Task to complete → Find each line below that includes "without", then copy it.

Records shown →
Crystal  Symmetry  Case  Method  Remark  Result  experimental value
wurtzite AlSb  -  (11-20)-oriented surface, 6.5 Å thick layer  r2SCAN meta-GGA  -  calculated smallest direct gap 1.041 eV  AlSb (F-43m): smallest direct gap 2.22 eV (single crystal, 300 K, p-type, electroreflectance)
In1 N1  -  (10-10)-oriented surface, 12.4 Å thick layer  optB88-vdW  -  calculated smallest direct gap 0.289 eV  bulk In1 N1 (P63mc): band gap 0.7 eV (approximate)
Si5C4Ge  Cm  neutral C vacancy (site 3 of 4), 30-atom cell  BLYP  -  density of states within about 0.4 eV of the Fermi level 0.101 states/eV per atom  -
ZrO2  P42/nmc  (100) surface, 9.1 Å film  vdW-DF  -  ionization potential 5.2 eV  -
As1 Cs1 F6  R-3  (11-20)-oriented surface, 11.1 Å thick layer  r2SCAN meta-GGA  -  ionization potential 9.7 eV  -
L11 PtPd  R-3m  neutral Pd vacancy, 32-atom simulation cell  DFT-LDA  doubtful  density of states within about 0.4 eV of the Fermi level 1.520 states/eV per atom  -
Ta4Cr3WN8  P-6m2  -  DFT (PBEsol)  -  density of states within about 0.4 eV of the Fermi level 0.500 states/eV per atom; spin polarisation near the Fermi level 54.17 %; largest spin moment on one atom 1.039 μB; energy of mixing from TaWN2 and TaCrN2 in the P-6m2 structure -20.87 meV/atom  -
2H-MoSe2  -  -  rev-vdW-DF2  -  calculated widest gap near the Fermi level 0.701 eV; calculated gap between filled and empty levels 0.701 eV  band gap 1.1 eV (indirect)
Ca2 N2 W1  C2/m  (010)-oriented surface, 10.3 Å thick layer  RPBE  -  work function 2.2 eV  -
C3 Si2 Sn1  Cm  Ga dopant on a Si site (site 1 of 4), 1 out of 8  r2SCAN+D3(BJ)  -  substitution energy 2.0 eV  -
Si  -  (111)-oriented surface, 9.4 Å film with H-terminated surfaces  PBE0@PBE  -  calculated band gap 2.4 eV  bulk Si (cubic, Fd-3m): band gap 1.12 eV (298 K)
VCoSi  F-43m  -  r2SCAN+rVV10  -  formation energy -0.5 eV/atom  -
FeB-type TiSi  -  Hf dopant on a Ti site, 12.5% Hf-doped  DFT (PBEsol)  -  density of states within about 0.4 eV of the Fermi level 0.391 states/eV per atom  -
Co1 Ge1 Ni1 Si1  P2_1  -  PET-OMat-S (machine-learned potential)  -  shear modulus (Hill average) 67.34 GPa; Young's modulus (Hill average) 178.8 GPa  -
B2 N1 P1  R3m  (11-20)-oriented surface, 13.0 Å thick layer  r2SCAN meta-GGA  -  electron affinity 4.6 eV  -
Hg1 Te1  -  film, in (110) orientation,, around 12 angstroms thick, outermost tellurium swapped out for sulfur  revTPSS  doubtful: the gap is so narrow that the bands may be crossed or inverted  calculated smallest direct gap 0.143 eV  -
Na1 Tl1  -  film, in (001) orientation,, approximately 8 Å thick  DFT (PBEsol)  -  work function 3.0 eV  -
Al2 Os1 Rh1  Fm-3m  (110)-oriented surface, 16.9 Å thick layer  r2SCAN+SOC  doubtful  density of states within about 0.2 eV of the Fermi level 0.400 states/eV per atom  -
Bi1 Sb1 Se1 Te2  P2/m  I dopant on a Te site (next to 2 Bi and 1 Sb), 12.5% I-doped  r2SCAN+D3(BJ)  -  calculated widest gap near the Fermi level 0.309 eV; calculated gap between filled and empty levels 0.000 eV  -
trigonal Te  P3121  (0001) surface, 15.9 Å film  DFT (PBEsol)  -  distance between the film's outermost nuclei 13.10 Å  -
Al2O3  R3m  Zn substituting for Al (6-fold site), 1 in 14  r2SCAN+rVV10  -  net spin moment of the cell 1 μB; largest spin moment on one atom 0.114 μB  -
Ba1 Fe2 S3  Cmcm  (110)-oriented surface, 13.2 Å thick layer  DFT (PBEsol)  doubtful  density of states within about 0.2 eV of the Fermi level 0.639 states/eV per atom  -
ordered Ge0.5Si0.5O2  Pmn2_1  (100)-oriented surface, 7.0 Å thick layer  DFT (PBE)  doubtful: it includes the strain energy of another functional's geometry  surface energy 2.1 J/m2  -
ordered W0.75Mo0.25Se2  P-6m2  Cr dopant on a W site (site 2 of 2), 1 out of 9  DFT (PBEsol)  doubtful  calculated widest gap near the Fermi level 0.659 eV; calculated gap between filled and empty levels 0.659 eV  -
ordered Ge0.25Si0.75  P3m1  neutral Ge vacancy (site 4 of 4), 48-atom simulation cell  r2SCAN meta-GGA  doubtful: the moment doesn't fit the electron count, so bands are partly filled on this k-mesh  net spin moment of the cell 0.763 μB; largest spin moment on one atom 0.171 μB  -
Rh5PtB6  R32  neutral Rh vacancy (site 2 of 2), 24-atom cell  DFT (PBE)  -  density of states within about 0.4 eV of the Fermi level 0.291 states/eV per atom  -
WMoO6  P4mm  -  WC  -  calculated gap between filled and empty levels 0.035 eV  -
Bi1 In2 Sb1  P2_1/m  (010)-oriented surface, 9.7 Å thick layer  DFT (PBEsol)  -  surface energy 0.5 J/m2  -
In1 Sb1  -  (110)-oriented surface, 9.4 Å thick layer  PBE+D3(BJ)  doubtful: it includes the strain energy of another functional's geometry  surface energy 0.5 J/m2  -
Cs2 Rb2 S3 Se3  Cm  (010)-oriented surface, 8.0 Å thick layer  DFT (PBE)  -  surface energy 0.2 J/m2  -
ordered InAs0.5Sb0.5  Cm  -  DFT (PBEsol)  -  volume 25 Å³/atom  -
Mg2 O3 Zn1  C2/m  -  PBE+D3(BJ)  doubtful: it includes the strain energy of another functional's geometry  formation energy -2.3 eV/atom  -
---
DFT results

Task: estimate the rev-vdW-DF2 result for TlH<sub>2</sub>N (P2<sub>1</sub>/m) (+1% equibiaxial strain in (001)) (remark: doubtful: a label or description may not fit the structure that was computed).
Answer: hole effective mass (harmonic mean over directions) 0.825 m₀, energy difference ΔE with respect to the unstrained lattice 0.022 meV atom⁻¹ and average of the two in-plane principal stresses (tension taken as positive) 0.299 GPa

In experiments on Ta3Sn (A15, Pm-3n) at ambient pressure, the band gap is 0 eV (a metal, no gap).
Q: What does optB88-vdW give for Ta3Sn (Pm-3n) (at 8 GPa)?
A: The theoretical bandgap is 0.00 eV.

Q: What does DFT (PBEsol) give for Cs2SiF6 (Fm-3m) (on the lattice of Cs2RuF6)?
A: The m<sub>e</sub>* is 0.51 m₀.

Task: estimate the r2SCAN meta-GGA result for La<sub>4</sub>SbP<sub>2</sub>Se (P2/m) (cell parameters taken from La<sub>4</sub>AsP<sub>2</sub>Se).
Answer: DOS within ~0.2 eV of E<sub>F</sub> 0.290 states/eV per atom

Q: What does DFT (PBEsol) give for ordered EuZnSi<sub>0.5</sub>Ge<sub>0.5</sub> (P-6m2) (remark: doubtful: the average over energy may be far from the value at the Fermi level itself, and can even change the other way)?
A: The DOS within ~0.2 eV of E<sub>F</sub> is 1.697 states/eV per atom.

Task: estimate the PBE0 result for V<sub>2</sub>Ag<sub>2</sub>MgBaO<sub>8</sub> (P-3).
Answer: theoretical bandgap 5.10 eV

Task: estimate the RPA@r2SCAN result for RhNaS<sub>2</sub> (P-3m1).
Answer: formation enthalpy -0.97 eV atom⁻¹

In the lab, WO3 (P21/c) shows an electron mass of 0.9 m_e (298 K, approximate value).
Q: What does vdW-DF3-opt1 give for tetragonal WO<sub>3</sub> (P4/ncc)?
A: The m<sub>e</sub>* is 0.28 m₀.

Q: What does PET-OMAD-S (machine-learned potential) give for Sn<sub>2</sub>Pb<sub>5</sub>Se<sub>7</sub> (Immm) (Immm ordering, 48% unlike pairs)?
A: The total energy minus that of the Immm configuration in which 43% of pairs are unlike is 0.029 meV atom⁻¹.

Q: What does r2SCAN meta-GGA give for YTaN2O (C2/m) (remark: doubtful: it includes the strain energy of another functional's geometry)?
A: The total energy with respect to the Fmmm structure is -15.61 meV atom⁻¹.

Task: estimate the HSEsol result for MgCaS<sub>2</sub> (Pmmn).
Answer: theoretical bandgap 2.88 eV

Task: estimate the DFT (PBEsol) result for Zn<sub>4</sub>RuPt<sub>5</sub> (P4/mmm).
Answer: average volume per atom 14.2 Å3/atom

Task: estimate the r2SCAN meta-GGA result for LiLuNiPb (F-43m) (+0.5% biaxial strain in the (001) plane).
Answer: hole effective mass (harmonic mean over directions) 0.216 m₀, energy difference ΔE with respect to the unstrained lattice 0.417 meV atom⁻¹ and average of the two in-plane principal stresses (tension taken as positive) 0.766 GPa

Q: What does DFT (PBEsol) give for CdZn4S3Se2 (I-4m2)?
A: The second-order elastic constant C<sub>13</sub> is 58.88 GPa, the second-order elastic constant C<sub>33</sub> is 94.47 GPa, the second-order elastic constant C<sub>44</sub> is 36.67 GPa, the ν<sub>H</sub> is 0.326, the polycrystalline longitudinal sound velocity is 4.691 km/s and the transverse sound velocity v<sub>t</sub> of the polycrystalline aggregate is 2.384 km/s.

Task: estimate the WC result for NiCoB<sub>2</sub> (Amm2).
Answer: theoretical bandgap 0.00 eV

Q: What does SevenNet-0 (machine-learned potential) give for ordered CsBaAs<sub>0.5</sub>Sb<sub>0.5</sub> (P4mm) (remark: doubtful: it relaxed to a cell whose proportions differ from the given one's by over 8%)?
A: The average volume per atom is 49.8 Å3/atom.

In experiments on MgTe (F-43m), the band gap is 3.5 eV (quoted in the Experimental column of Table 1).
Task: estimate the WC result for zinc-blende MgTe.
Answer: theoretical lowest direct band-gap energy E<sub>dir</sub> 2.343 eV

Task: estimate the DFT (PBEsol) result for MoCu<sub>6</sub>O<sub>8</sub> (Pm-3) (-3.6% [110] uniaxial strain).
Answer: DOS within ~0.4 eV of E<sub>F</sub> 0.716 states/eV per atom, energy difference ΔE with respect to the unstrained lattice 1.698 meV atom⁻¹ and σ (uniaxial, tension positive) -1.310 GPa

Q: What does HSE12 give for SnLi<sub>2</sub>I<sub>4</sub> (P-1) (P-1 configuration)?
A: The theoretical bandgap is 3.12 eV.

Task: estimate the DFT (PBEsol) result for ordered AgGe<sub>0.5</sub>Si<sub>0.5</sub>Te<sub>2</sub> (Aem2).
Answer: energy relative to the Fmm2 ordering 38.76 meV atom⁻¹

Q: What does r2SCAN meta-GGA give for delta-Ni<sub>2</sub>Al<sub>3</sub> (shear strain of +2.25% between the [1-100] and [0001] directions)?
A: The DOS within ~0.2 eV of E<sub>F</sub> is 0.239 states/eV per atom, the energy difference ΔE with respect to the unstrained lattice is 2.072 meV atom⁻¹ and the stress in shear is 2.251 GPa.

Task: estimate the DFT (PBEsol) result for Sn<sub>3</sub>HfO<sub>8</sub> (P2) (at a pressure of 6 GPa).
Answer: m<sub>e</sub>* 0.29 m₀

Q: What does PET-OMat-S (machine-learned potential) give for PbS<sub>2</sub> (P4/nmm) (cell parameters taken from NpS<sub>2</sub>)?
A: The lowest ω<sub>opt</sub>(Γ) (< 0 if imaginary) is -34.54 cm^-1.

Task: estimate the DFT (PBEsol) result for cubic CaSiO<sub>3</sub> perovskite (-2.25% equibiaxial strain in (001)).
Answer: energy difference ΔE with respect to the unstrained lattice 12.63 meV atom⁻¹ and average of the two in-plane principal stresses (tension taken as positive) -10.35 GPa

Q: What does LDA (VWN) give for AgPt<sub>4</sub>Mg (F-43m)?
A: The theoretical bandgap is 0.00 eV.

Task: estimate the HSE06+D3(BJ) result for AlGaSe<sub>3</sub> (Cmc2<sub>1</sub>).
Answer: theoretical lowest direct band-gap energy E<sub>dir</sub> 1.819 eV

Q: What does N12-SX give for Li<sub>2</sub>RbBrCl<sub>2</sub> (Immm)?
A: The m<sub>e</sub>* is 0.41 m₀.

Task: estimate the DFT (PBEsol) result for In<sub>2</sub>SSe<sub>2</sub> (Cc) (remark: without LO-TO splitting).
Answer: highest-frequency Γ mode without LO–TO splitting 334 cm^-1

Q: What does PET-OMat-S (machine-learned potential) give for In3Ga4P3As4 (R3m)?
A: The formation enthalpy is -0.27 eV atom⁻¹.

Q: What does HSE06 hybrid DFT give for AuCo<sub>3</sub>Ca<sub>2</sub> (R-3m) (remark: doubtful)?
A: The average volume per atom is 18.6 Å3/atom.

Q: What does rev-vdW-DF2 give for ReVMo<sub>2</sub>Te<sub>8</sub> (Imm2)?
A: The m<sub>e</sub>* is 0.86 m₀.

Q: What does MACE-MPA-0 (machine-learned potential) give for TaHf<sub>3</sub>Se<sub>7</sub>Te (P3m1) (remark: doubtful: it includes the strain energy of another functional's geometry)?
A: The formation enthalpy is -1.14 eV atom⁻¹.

Problem solution →
Task: estimate the DFT (PBEsol) result for In<sub>2</sub>SSe<sub>2</sub> (Cc) (remark: without LO-TO splitting).
Answer: highest-frequency Γ mode without LO–TO splitting 334 cm^-1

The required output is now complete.